(PAGE EXTRACT Opens)
I've got a problem that I'm struggling to put into a form that I can analyze.
Suppose I have a quadratic form $f(x,y)=ax^2+2bxy+cy^2 = \mathbf{u}\mathbf{A}\mathbf{u}^T$ for $\mathbf{u} = \begin{bmatrix}x&y\end{bmatrix}$, $\mathbf{A} = \begin{bmatrix}a & b \cr b &c\end{bmatrix}$
Now I have two series of coordinate pairs $\mathbf{u}_k = \begin{bmatrix}x_k&y_k\end{bmatrix}$ and $\mathbf{v}_k = \begin{bmatrix}x_k&y_k\end{bmatrix}$, and I want to compare the sets $U=\{\mathbf{u}_k\}$ and $V=\{\mathbf{v}_k\}$ by evaluating the metrics
$$g(U) = \max\limits_{\lVert{A}\rVert \le 1} \sum\limits_k f(x_k,y_k)$$
and comparing $g(U)$ and $g(V)$.
Is there an easy way to compute $g(U)$ from knowing the individual $(x_k,y_k)$ pairs? I can compute the following quantities easily:
$$\begin{align}
S_{xx} &= \sum x^2 \cr
S_{xy} &= \sum xy \cr
S_{yy} &= \sum y^2
\end{align}$$
I just am not sure how to use those to compute the maximum over the constraint $\lVert{A}\rVert \le 1$. (I have a very poor knowledge of matrix norm identities.)
(Important fact: I'm using Frobenius norms.)
Given the Frobenius norm definition, this means that I'm looking for the maximum value of $aS_{xx} + 2bS_{xy} + cS_{yy}$ subject to the constraint $a^2 + 2b^2 + c^2 \le 1$.
Not sure where to go from here, though it seems like I'm really close.
Best Answer
Using method of Lagrange multipliers you can find that
$$ \underset{a^2 + 2b^2 + c^2 \le 1}{\operatorname{max}} \Big(aS_{xx} + 2bS_{xy} + cS_{yy}\Big)=\sqrt{S_{xx}^2 + 2S_{xy}^2 + S_{yy}^2}, $$
which is obtained when
$$ a=\frac{S_{xx}}{\sqrt{S_{xx}^2 + 2S_{xy}^2 + S_{yy}^2}}, \quad b=\frac{S_{xy}}{\sqrt{S_{xx}^2 + 2S_{xy}^2 + S_{yy}^2}}, \quad c=\frac{S_{yy}}{\sqrt{S_{xx}^2 + 2S_{xy}^2 + S_{yy}^2}} $$
(PAGE EXTRACT Closes)
TASK DETAILS:
According to the thread on maximizing a quadratic form, which method does the best answer use to find the maximum?
(DATA SECTION Opens)
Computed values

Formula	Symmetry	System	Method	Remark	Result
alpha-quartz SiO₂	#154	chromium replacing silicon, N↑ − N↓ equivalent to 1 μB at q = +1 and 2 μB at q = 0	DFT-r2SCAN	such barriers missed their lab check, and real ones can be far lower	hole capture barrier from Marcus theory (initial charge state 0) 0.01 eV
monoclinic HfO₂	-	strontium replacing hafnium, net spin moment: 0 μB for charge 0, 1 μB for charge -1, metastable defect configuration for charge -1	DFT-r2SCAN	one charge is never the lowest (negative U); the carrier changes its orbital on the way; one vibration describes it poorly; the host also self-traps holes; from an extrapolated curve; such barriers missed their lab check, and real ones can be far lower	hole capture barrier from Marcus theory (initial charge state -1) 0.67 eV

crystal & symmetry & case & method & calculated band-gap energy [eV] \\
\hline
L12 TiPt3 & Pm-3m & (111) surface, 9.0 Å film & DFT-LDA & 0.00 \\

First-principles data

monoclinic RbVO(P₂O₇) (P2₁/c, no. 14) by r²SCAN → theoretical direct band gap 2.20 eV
(DATA SECTION Closes)
(DATA SECTION Opens)
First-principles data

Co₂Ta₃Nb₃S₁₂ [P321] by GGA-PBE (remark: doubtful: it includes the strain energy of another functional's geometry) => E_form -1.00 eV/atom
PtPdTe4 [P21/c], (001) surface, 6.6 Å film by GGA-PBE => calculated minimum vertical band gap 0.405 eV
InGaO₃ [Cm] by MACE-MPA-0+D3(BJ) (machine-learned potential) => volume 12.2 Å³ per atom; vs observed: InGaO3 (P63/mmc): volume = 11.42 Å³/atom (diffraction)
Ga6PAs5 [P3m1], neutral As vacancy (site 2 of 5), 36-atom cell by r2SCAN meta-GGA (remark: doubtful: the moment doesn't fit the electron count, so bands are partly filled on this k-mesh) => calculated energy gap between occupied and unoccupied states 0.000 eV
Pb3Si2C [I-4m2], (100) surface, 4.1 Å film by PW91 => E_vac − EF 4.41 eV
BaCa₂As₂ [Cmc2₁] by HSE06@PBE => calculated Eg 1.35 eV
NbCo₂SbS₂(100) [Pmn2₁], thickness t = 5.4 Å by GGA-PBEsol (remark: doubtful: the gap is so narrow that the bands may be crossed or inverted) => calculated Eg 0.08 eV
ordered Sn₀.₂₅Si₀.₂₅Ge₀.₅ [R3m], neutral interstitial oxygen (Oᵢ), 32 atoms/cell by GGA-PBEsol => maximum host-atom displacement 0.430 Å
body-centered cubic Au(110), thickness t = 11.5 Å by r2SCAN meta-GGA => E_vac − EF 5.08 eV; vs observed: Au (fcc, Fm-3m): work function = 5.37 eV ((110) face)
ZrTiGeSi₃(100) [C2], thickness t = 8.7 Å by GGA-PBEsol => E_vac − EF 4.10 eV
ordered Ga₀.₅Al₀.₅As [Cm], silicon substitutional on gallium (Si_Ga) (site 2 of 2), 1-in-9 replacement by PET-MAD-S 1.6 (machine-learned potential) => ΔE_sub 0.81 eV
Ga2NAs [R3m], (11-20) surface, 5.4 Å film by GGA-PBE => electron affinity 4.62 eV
(DATA SECTION Closes)
(DATA SECTION Opens)
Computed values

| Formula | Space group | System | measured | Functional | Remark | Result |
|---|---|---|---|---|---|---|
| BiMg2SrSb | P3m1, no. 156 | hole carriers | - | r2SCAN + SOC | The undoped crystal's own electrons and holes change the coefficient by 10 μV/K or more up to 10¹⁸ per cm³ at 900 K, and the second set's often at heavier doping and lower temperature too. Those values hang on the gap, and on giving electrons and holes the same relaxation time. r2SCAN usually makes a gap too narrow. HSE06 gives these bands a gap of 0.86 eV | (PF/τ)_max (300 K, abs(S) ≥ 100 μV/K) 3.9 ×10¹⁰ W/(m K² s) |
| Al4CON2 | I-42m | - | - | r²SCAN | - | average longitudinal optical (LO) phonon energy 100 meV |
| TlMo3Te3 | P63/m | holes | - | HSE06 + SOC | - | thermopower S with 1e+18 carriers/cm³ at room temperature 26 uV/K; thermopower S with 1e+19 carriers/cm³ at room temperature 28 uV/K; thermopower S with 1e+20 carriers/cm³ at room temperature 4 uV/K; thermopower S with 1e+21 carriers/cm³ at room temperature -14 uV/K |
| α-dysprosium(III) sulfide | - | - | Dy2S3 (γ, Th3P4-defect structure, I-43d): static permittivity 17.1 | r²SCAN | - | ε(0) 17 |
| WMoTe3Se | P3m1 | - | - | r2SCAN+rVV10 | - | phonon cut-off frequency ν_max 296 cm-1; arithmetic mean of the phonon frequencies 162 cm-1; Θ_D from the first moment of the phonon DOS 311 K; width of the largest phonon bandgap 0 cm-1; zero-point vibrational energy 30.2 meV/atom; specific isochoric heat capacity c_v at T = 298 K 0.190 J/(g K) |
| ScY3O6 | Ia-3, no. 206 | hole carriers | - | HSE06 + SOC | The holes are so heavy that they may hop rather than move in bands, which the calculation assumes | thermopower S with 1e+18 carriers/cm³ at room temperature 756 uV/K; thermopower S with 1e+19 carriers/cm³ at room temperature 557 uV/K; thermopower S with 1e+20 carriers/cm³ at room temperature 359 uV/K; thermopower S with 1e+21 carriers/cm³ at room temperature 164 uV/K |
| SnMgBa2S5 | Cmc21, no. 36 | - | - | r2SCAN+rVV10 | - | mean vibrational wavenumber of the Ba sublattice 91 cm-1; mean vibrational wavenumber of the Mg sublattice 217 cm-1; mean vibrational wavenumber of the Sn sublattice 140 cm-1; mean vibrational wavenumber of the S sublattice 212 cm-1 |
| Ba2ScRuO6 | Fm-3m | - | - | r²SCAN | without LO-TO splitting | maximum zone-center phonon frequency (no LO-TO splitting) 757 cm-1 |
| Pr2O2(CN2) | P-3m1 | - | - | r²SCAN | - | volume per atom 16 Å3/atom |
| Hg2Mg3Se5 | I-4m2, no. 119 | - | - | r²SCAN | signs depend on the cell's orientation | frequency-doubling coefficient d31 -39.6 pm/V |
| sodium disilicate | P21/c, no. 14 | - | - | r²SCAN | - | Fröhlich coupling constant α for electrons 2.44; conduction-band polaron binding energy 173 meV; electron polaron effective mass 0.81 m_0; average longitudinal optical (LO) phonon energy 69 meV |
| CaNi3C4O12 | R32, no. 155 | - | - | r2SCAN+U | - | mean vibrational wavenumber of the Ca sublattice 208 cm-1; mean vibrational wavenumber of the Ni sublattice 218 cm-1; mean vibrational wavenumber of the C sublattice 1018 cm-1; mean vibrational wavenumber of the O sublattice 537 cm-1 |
(DATA SECTION Closes)
SOLUTION FOR THIS EXERCISE:
The method of Lagrange multipliers.